Sunday, April 14, 2019

Palm Pilate, or Barabba-Dabba-Doo!

Went to the Vigil Mass last night, because Palm Sunday usually gets a crowd and the Mass can run a good hour and a half. It's a tough Mass because it requires audience participation. As I noted a couple of years ago, we get all the stupid dialogue, too.

"We want Barabbas!"

Morons.

We don't know much about the Barabbas in question, except that he was a notorious thief, some sort of rebel, maybe a murderer, possibly the son of a rabbi (based on the etymology of the name Barabbas), and was played by Stacy Keach in the epic Jesus of Nazareth

Not a lot of mustache for this part.
Swedish author Pär Lagerkvist wrote a novel about the man, published in 1950. Unlike a lot of novels based on the New Testament (Ben-Hur, The Robe, Quo Vadis), there's no joy or sacrifice or salvation in Barabbas. The character based on the man is a thug, a man who ultimately would like to believe in Christ but is incapable of giving or receiving love, and dies in his sins. This is the kind of book Scandinavians enjoy -- loveless people who embrace despair. That's why they gave Bob Dylan the Nobel Prize. (Kidding!)

I don't quite agree with the Swedes. I don't see a great story of salvation in Barabbas, either. I just think of him and so many other figures in the Gospels as I probably would have been had I been there, someone deeply protective of his self-interests and desiring nothing that would lead to more trouble, like, say, following the cult of a crucified savior. I probably would have been as far away from Calvary as I could possibly be.

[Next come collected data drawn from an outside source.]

Calculated properties

At the HSE06+BSE level, WBa3O6 (space group #225) (under 15 GPa pressure) shows a binding energy of the lowest direct exciton of 0.619 eV, an energy of the lowest bright exciton of 3.471 eV and a refractive index at 589 nm with excitons of 2.164.

In experiments on AlTi (phase not stated), the band gap is 0 eV (metallic, no gap). According to HSE03, gamma-AlTi (space group #123) has a computed band gap of 0.00 eV.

Simulation summary

Within LDA, gamma-silicon nitride in Fd3̄m, no. 227 is found to have a shear modulus (VRH average) of 263.9 GPa, a VRH Young's modulus of 614.6 GPa and an energy relative to the P63/m phase of 26.49 meV atom⁻¹. Measurements on Si3N4 (Fd-3m) find a shear modulus of 148 GPa (γ, spinel, nanoindentation) and a Young's modulus of 583.8 GPa (cubic spinel (gamma), ceramic, Brillouin scattering). Within PBE+D3(BJ), 3R-MoS2 in R3m is found to have a shear modulus (VRH average) of 46.25 GPa, a VRH Young's modulus of 111.4 GPa, a stiffness matrix element C11 of 234.1 GPa, a stiffness matrix element C12 of 57.22 GPa and a stiffness matrix element C13 of 15.51 GPa. As measured, MoS2 (phase not stated) has a Young's modulus of 270 GPa (ultrathin 2D layer). orthorhombic SrAl₃Ga in Cmmm, no. 65 was studied in PET-OMat-S (machine-learned potential), where its shear modulus (VRH average) equals 24.39 GPa, its VRH Young's modulus equals 63.43 GPa, its frequency of the highest optical mode at Γ in the computed cell equals 356.2 cm^-1 and its relative energy vs. I4̄m2 ordering equals -27.18 meV atom⁻¹. trigonal PtCu₂Al₆ in P3̄m1, no. 164 was studied in PET-OMat-S (machine-learned potential), where its shear modulus (VRH average) equals 39.86 GPa, its VRH Young's modulus equals 105.8 GPa, its stiffness matrix element C11 equals 154.7 GPa, its stiffness matrix element C12 equals 74.10 GPa, its stiffness matrix element C13 equals 71.89 GPa and its stiffness matrix element C33 equals 173.0 GPa. orthorhombic CoAg in Fdd2, no. 43 was studied in EAM (force field), where its shear modulus (VRH average) equals 42.62 GPa, its VRH Young's modulus equals 116.2 GPa, its frequency of the highest optical mode at Γ in the computed cell equals 240.2 cm^-1, its relative energy vs. P6̄m2 ordering equals -16.75 meV atom⁻¹, its Poisson's ratio (Hill) equals 0.363 and its aggregate compressional wave velocity VP equals 4.526 km/s. monoclinic Zr₄Nb₃N₇ in C2/m, no. 12 was studied in PET-MAD-S 1.6 (machine-learned potential), where its shear modulus (VRH average) equals 112.7 GPa, its VRH Young's modulus equals 290.4 GPa, its Poisson's ratio (Hill) equals 0.288, its aggregate compressional wave velocity VP equals 7.079 km/s, its polycrystalline shear wave velocity equals 3.863 km/s and its elastic-constant Debye temperature TD equals 565.9 K. perovskite barium stannate (started as Pm-3m) was studied in PBE (remark: doubtful), where its shear modulus (VRH average) equals 86.28 GPa, its VRH Young's modulus equals 208.5 GPa, its stiffness matrix element C11 equals 226.0 GPa, its stiffness matrix element C12 equals 65.69 GPa, its stiffness matrix element C44 equals 90.63 GPa and its Poisson's ratio (Hill) equals 0.208. In the lab, it shows a shear modulus of 99.9 GPa (cubic, ceramic, 298 K, about 95% dense), a Young's modulus of 244 GPa (powder, ultrasonic pulse-echo) and a Poisson's ratio of 0.22 (cubic, ceramic). Within MACE-MPA-0 (machine-learned potential), trigonal ScInGa₂O₆ in P3̄m1, no. 164 is found to have a shear modulus (VRH average) of 74.49 GPa, a VRH Young's modulus of 194.4 GPa, a stiffness matrix element C11 of 256.6 GPa, a stiffness matrix element C12 of 132.7 GPa, a stiffness matrix element C13 of 120.1 GPa and a stiffness matrix element C33 of 239.1 GPa. Within PET-OMat-S (machine-learned potential), rhombohedral Co₂Pd₂Fe in R3m, no. 160 is found to have a shear modulus (VRH average) of 27.34 GPa, a VRH Young's modulus of 77.95 GPa, a stiffness matrix element C11 of 272.8 GPa, a stiffness matrix element C12 of 125.5 GPa, a stiffness matrix element C13 of 119.7 GPa and a stiffness matrix element C33 of 296.8 GPa. trigonal SnPtS₄ in P3m1, no. 156 was studied in MACE-MPA-0+D3(BJ) (machine-learned potential), where its shear modulus (VRH average) equals 22.75 GPa, its VRH Young's modulus equals 59.87 GPa, its stiffness matrix element C11 equals 153.1 GPa, its stiffness matrix element C12 equals 56.46 GPa, its stiffness matrix element C13 equals 20.90 GPa and its stiffness matrix element C33 equals 57.14 GPa. L12 MnNi3 in Pm-3m was studied in SevenNet-0 (machine-learned potential), where its shear modulus (VRH average) equals 59.24 GPa, its VRH Young's modulus equals 160.2 GPa, its stiffness matrix element C11 equals 240.2 GPa, its stiffness matrix element C12 equals 151.3 GPa and its stiffness matrix element C44 equals 71.80 GPa. hexagonal Cd₃B₂Pb₃C₂ in P6̄m2, no. 187 was studied in PET-OMAD-S (machine-learned potential), where its shear modulus (VRH average) equals 23.33 GPa, its VRH Young's modulus equals 63.08 GPa, its stiffness matrix element C11 equals 103.6 GPa, its stiffness matrix element C12 equals 59.18 GPa, its stiffness matrix element C13 equals 52.01 GPa and its stiffness matrix element C33 equals 105.9 GPa. ScN in P63/mmc was studied in PBE (remark: doubtful), where its shear modulus (VRH average) equals 120.5 GPa, its VRH Young's modulus equals 297.1 GPa, its Poisson's ratio (Hill) equals 0.233, its aggregate compressional wave velocity VP equals 9.173 km/s, its polycrystalline shear wave velocity equals 5.415 km/s and its elastic-constant Debye temperature TD equals 782.2 K. Measurements on ScN (Fm-3m) find a Debye temperature of 721 K. Within MACE-MPA-0 (machine-learned potential), monoclinic HfZrN₂O in Cm, no. 8 is found to have a shear modulus (VRH average) of 77.74 GPa, a VRH Young's modulus of 206.2 GPa, a Poisson's ratio (Hill) of 0.326, an aggregate compressional wave velocity VP of 5.953 km/s, a polycrystalline shear wave velocity of 3.026 km/s and an elastic-constant Debye temperature TD of 437.7 K. Within LDA, Cu2O in Pn-3m is found to have a shear modulus (VRH average) of 3.83 GPa, a VRH Young's modulus of 11.40 GPa, a stiffness matrix element C11 of 150.6 GPa, a stiffness matrix element C12 of 135.4 GPa and a stiffness matrix element C44 of 2.33 GPa. Experimentally, it has a shear modulus of 10.35 GPa (Cu2O type, Hill average from single-crystal elastic constants, ultrasonic pulse), a Young's modulus of 30.1 GPa, a C11 of 116.5 GPa (pulse-echo), a C12 of 100.3 GPa (pulse-echo) and a C44 of 12.14 GPa (293 K, ultrasonic pulse echo). trigonal TlAlPAs in P3m1, no. 156 was studied in r2SCAN, where its shear modulus (VRH average) equals 33.19 GPa, its VRH Young's modulus equals 84.97 GPa, its stiffness matrix element C11 equals 111.7 GPa, its stiffness matrix element C12 equals 44.78 GPa, its stiffness matrix element C13 equals 32.60 GPa and its stiffness matrix element C33 equals 136.4 GPa. Within r2SCAN, tetragonal magnesium oxide in P4₂/mnm, no. 136 is found to have a shear modulus (VRH average) of 40.68 GPa, a VRH Young's modulus of 109.4 GPa, a stiffness matrix element C11 of 131.7 GPa, a stiffness matrix element C12 of 100.3 GPa and a stiffness matrix element C13 of 99.08 GPa. In the lab, MgO (Fm-3m) shows a Young's modulus of 294.7 GPa (ceramic, 298 K, sample density 3.506 g/cm3). In the lab, MgO (rock salt, Fm-3m) shows a shear modulus of 130 GPa (293 K). DyScTe2 in R-3m was studied in SevenNet-0 (machine-learned potential), where its shear modulus (VRH average) equals 21.22 GPa, its VRH Young's modulus equals 56.91 GPa, its stiffness matrix element C11 equals 94.39 GPa, its stiffness matrix element C12 equals 35.37 GPa, its stiffness matrix element C13 equals 53.62 GPa and its stiffness matrix element C33 equals 64.68 GPa. Within PET-OMAD-S (machine-learned potential), cubic Mg₂AgZn in Fm3̄m, no. 225 is found to have a shear modulus (VRH average) of 24.50 GPa, a VRH Young's modulus of 64.88 GPa, a stiffness matrix element C11 of 71.45 GPa, a stiffness matrix element C12 of 56.56 GPa, a stiffness matrix element C44 of 51.23 GPa and a Poisson's ratio (Hill) of 0.324. Within MACE-MPA-0 (machine-learned potential), HfTa3Si3Ge in Pm is found to have a shear modulus (VRH average) of 87.21 GPa, a VRH Young's modulus of 224.9 GPa, a Poisson's ratio (Hill) of 0.289, an aggregate compressional wave velocity VP of 5.068 km/s, a polycrystalline shear wave velocity of 2.759 km/s and an elastic-constant Debye temperature TD of 364.3 K. Within SevenNet-0 (machine-learned potential), Sr2ZrRuO6 in P4/mmm is found to have a shear modulus (VRH average) of 67.81 GPa, a VRH Young's modulus of 176.8 GPa, a stiffness matrix element C11 of 273.2 GPa, a stiffness matrix element C12 of 88.80 GPa, a stiffness matrix element C13 of 90.65 GPa and a stiffness matrix element C33 of 267.1 GPa. Within PBEsol, gallium antimonide is found to have a shear modulus (VRH average) of 30.90 GPa, a VRH Young's modulus of 77.34 GPa, a stiffness matrix element C11 of 81.16 GPa, a stiffness matrix element C12 of 37.21 GPa, a stiffness matrix element C44 of 38.84 GPa and a Poisson's ratio (Hill) of 0.251. Experimentally, GaSb (F-43m) has a shear modulus of 34.2 GPa (isotropic average of measured elastic constants), a Young's modulus of 76 GPa (sphalerite), a C11 of 89.7 GPa (single crystal, 298 K, adiabatic), a C12 of 41.43 GPa (zinc blende), a C44 of 43.16 GPa (single crystal, 298 K) and a Poisson's ratio of 0.3 (sphalerite). Within SevenNet-l3i5 (machine-learned potential), rhombohedral Li₂NbPO₆ in R3, no. 146 is found to have a shear modulus (VRH average) of 37.99 GPa, a VRH Young's modulus of 99.04 GPa, a stiffness matrix element C11 of 229.8 GPa, a stiffness matrix element C12 of 110.2 GPa, a stiffness matrix element C13 of 13.36 GPa and a stiffness matrix element C33 of 112.5 GPa. zinc-blende InP in F-43m was studied in PBE, where its shear modulus (VRH average) equals 31.32 GPa, its VRH Young's modulus equals 79.94 GPa, its stiffness matrix element C11 equals 86.87 GPa, its stiffness matrix element C12 equals 45.80 GPa and its stiffness matrix element C44 equals 41.57 GPa. Experimentally, InP (F-43m) has a shear modulus of 33 GPa, a Young's modulus of 86 GPa, a C11 of 101.1 GPa (298 K), a C12 of 57.6 GPa (single crystal, 298 K) and a C44 of 45.5 GPa.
Calculations on Ba₂Cu₂HfSe₅ (space group #12) with HSE06 hybrid DFT yield a computed E_g of 0.75 eV.
With HSE06 hybrid DFT, we obtain for Ca₇Mg₅Te₄O₂₄ (space group #146) a computed E_g of 5.04 eV.
Calculations on antiperovskite Sr3SnO (space group Pm-3m) with HSE06 hybrid DFT yield a computed E_g of 0.18 eV.
Calculations on NaIn(SeO3)2 (space group Pnma) with HSE06 hybrid DFT yield a computed E_g of 4.97 eV.
Calculations on BaP8 (space group P-1) with r2SCAN meta-GGA yield a computed E_g of 1.02 eV.
With r2SCAN meta-GGA, we obtain for Cu₂HgIn₃ (space group #51) a computed E_g of 0.00 eV.
With r²SCAN+rVV10, we obtain for Li₂BeSe₂ (space group #72) a computed E_g of 3.46 eV.
Calculations on KMg₂Cd₂As₃ (space group #115) with HSE06 hybrid DFT yield a computed E_g of 1.17 eV.
With HSE06 hybrid DFT, we obtain for MgCO3 (space group R32) a computed E_g of 7.01 eV.
Calculations on BaMnAsF (space group P4/nmm) with HSE06 hybrid DFT yield a computed E_g of 1.84 eV.
Calculations on rhombohedral barium bismuthate (space group #148) with HSE06 hybrid DFT yield a computed E_g of 0.76 eV.
Calculations on CsLa₂CuTeS₃ (space group #63) with HSE06 hybrid DFT yield a computed E_g of 2.30 eV.
Calculations on Li₄ZnTeO₆ (space group #5) with r2SCAN meta-GGA yield a computed E_g of 3.57 eV.
With r2SCAN meta-GGA, we obtain for CaIrO3-type sodium zinc fluoride a computed E_g of 5.00 eV.
With DFT (PBEsol), we obtain for Y₆NiCu₅Si₆ (space group #189) a computed E_g of 0.00 eV.
Calculations on NbPS (space group #71) with r²SCAN+rVV10 yield a computed E_g of 0.00 eV. When it is measured, the band gap is 0 eV (a metal, no gap).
[HSE06@PBE] W3MoS8 in Pmm2, neutral S vacancy (site 3 of 4), 24-atom cell: computed width of the largest electronic gap close to EF = 0.967 eV, computed electronic gap between occupied and empty levels = 0.967 eV [lab value: Mo0.25W0.75S2 (alloy, P63/mmc): band gap = 2.27 eV (1 layer, 300 K, scanning tunnelling spectroscopy)]
[MACE-MPA-0 (machine-learned potential)] tetragonal ScLa in P4/mmm: polycrystalline shear modulus in the Voigt-Reuss-Hill approximation = 19.42 GPa, polycrystalline Young's modulus (Hill) = 49.25 GPa, Poisson's ratio from the Hill-averaged bulk and shear moduli = 0.268, polycrystalline longitudinal sound velocity = 3.523 km s⁻¹, shear sound speed (polycrystalline) = 1.982 km s⁻¹, θD from elastic constants = 209.3 K
[GGA-PBEsol] rhombohedral BiPbAg2Li4(11-20) surface in R3m, slab thickness = 7.1 Å: workfunction = 4.0 eV
[GGA-PBEsol] GaAlBi2 in P3m1, (11-20) surface, 11.2 Å film: ionization potential (IP) = 4.4 eV
[r2SCAN+D3(BJ)] trigonal Al2InN2As(11-20) surface in P3m1, slab thickness = 5.2 Å: surface formation energy = 1.1 J m⁻²
[optB88-vdW] cubic PbCd3Se4 in Pm-3m: formation energy per atom = -0.5 eV/atom
[DFT-LDA] NbW2MoS8 in P3m1, neutral S vacancy (site 8 of 8), 36-atom cell, from the pure elements (remark: doubtful: it includes the strain energy of another functional's geometry): formation enthalpy = 3.7 eV
[MACE-MPA-0 (machine-learned potential)] hexagonal Pd2Si: atomic volume = 14 Å^3/atom [lab value: volume = 13.94 Å³/atom (diffraction)]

Computed values

IrLaSn (P6̄2m), (101̄0) surface plane / PET-MAD / MLIP molecular adsorption energy of CH₄ (MLIP-relaxed structures): -0.21 eV / dissociative adsorption energy of CH₄ with fragments on neighboring sites, relaxed and evaluated with a machine-learned potential: -0.10 eV
La₂Sb (I4/mmm), (001) surface plane / PET-MAD / MLIP molecular adsorption energy of CH₄ (MLIP-relaxed structures): -0.31 eV / dissociative adsorption energy of CH₄ with fragments on neighboring sites, relaxed and evaluated with a machine-learned potential: 0.71 eV
GeLaRh₃ (P4mm), (111) surface plane / PET-MAD / MLIP molecular adsorption energy of CH₄ (MLIP-relaxed structures): -0.37 eV / dissociative adsorption energy of CH₄ with fragments on neighboring sites, relaxed and evaluated with a machine-learned potential: -0.50 eV
Ge₂IrLa (Cmcm), (110) surface plane / PET-MAD / MLIP molecular adsorption energy of CH₄ (MLIP-relaxed structures): -0.27 eV
MgPd₂ (Pnma), (210) surface plane / PET-MAD / MLIP molecular adsorption energy of CH₄ (MLIP-relaxed structures): -0.16 eV / dissociative adsorption energy of CH₄ with fragments on neighboring sites, relaxed and evaluated with a machine-learned potential: 0.21 eV
InIrTh (P6̄2m), (112̄1) surface plane / PET-MAD / MLIP molecular adsorption energy of CH₄ (MLIP-relaxed structures): -0.46 eV / dissociative adsorption energy of CH₄ with fragments on neighboring sites, relaxed and evaluated with a machine-learned potential: -0.15 eV
HoRhZn (Pnma), (210) surface plane / PET-MAD / MLIP molecular adsorption energy of CH₄ (MLIP-relaxed structures): -0.29 eV / dissociative adsorption energy of CH₄ with fragments on neighboring sites, relaxed and evaluated with a machine-learned potential: -0.26 eV
Ni₂P₂Sm (I4/mmm), (103) surface plane / PET-MAD / MLIP molecular adsorption energy of CH₄ (MLIP-relaxed structures): -0.26 eV
PPb₂Pt₆ (I4/mmm), (001) surface plane / PET-MAD / MLIP molecular adsorption energy of CH₄ (MLIP-relaxed structures): -0.14 eV / dissociative adsorption energy of CH₄ with fragments on neighboring sites, relaxed and evaluated with a machine-learned potential: 1.07 eV
TbNiBi (F-43m), (100) surface / PET-MAD / MLIP molecular adsorption energy of CH₄ (MLIP-relaxed structures): -0.31 eV / dissociative adsorption energy of CH₄ with fragments on neighboring sites, relaxed and evaluated with a machine-learned potential: -0.67 eV
CMgMo₂N₂ (P6₃/mmc), (0001) surface plane / PET-MAD / MLIP molecular adsorption energy of CH₄ (MLIP-relaxed structures): -0.15 eV / dissociative adsorption energy of CH₄ with fragments on neighboring sites, relaxed and evaluated with a machine-learned potential: -1.09 eV
IrPt₂Sn₃Y₃ (P6̄2m), (0001) surface plane / PET-MAD / MLIP molecular adsorption energy of CH₄ (MLIP-relaxed structures): -0.28 eV / dissociative adsorption energy of CH₄ with fragments on neighboring sites, relaxed and evaluated with a machine-learned potential: -1.44 eV
Dy₃Pt₂RuSn₃ (P6̄2m), (112̄1) surface plane / PET-MAD / MLIP molecular adsorption energy of CH₄ (MLIP-relaxed structures): -0.35 eV / dissociative adsorption energy of CH₄ with fragments on neighboring sites, relaxed and evaluated with a machine-learned potential: -0.18 eV
C15 LaRh2 (Fd-3m), (111) surface / PET-MAD / MLIP molecular adsorption energy of CH₄ (MLIP-relaxed structures): -0.21 eV / dissociative adsorption energy of CH₄ with fragments on neighboring sites, relaxed and evaluated with a machine-learned potential: -0.61 eV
Formula, Case, Theory, Remark, "Core-level Zn 2p3/2 binding energy (from the vacuum level of the adsorbate-free surface, calibrated to one measured line) [eV]"
a-InGaZnO₄ with OH coverage of 6.9 nm⁻², "Zn atom (in C2H5Zn; bonded to C, and to 2 O of the surface) of the adsorbed product of the step O-H* + ZnEt2 → O-ZnEt* + C2H6, surface coverage 0.86 nm⁻²", r2SCAN ΔSCF on r2SCAN+rVV10 geometries, "its lab check passed, but had no case like this; one small patch, and a learned potential made the glass; the surface is metastable, as it has a lower form; its calibration, in a metal, may not carry over; the product may have lower forms", 1026.87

DFT results

| compound | space group | system | theory | remark | result |
|---|---|---|---|---|---|
| CdSnBiSb | #8 | - | r²SCAN | - | density of states within about 0.4 eV of the Fermi energy 0.272 states/eV per atom; frequency of the highest optical mode at Γ in the computed cell 165.7 cm^-1 |
| Al<sub>2</sub>InP<sub>3</sub> | #182 | - | GGA-PBEsol | - | density of states within about 0.4 eV of the Fermi energy 0.311 states/eV per atom; frequency of the highest optical mode at Γ in the computed cell 332.6 cm^-1; energy of mixing ΔE<sub>mix</sub> (reference states: AlP and InP, both in space group P63/mmc) 78.62 meV/atom |
| La<sub>6</sub>BiS<sub>12</sub> | #148 | - | BEEF-vdW | doubtful | density of states within about 0.4 eV of the Fermi energy 0.361 states/eV per atom |
| AuGeSb | P213 | - | HISS | doubtful | density of states within about 0.4 eV of the Fermi energy 0.247 states/eV per atom |
| Ta<sub>5</sub>Pt | #10 | - | r²SCAN | - | density of states within about 0.4 eV of the Fermi energy 0.787 states/eV per atom |
| TiRh | #63 | - | HSEsol | - | density of states within about 0.4 eV of the Fermi energy 0.587 states/eV per atom |
| PdCd | #51 | - | vdW-DF3-opt1 | - | density of states within about 0.4 eV of the Fermi energy 0.326 states/eV per atom |
| La<sub>3</sub>Bi<sub>6</sub>SbAs<sub>2</sub> | #12 | (010) biaxial strain, ε = +1% | r²SCAN | - | density of states within about 0.4 eV of the Fermi energy 0.560 states/eV per atom; ΔE vs. the undeformed cell 2.043 meV/atom; ⟨σ<sub>∥</sub>⟩ (tension positive) 1.088 GPa |
| Ti<sub>3</sub>TaSe<sub>6</sub>Te<sub>2</sub> | #10 | lattice parameters set to Hf<sub>3</sub>TaSe<sub>6</sub>Te<sub>2</sub> values | rev-vdW-DF2 | - | density of states within about 0.4 eV of the Fermi energy 0.607 states/eV per atom |
| Sc<sub>2</sub>MoGa<sub>3</sub> | #166 | - | HSE | - | density of states within about 0.4 eV of the Fermi energy 0.487 states/eV per atom; Voigt–Reuss–Hill shear modulus 71.57 GPa; Hill Young's modulus E<sub>H</sub> 178.6 GPa; elastic constant C<sub>11</sub> 191.9 GPa; elastic constant C<sub>12</sub> 71.17 GPa; elastic constant C<sub>13</sub> 73.43 GPa |
| Mg6Hf2ZrIn3 | C2/m | at 4 GPa | GGA-PBEsol | - | density of states within about 0.4 eV of the Fermi energy 0.430 states/eV per atom |
| TiZr2N | Immm | - | GGA-PBEsol | - | density of states within about 0.4 eV of the Fermi energy 0.752 states/eV per atom; frequency of the highest optical mode at Γ in the computed cell 642.7 cm^-1 |
| Ti4Co2Al5Ga | I4/mmm | - | HSE | - | density of states within about 0.4 eV of the Fermi energy 0.462 states/eV per atom; spin polarization near the Fermi level -8.42 %; largest atomic spin magnetic moment 1.099 μ_B; energy of mixing ΔE<sub>mix</sub> (reference states: Ti<sub>2</sub>CoAl<sub>3</sub> and Ti<sub>2</sub>CoGa<sub>3</sub>, both in space group P4/mmm) -52.96 meV/atom |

The Romans were no joke in their occupation. I've always been a little sympathetic toward Pontius Pilate, stuck in this dusty outpost with these ungovernable people and trying not to look bad before his cruel bosses in Rome. Then again, he was marked by your average Roman cruelty; he doesn't want to have Jesus killed because he sees no fault in the guy, but he's fine with flaying him half to death. I was quite taken by Rod Steiger's portrayal in Jesus of Nazareth; yeah, Steiger liked to overact, but he seemed to get the measure of the man. I am sure I have also been unduly influenced by the sympathetic portrayal of Pilate in Mikhail Bulgakov's famous novel The Master and Margarita

But if I'd been a Jew in Jerusalem, I'd have gone nowhere near any Romans if I could help it.

When I was confirmed I was supposed to receive the seven gifts of the Holy Spirit: Wisdom, Understanding, Counsel, Fortitude, Knowledge, Piety, and Fear of the Lord. I think readers of this blog will agree that many of these don't apply to me (Wisdom! Ha!), and I can assure you that Fortitude, also known as the Spirit of Courage, seems to have been lost in transit with the others.

"We want Barabbas"?

I'd have been saying, "Feet, don't fail me now!"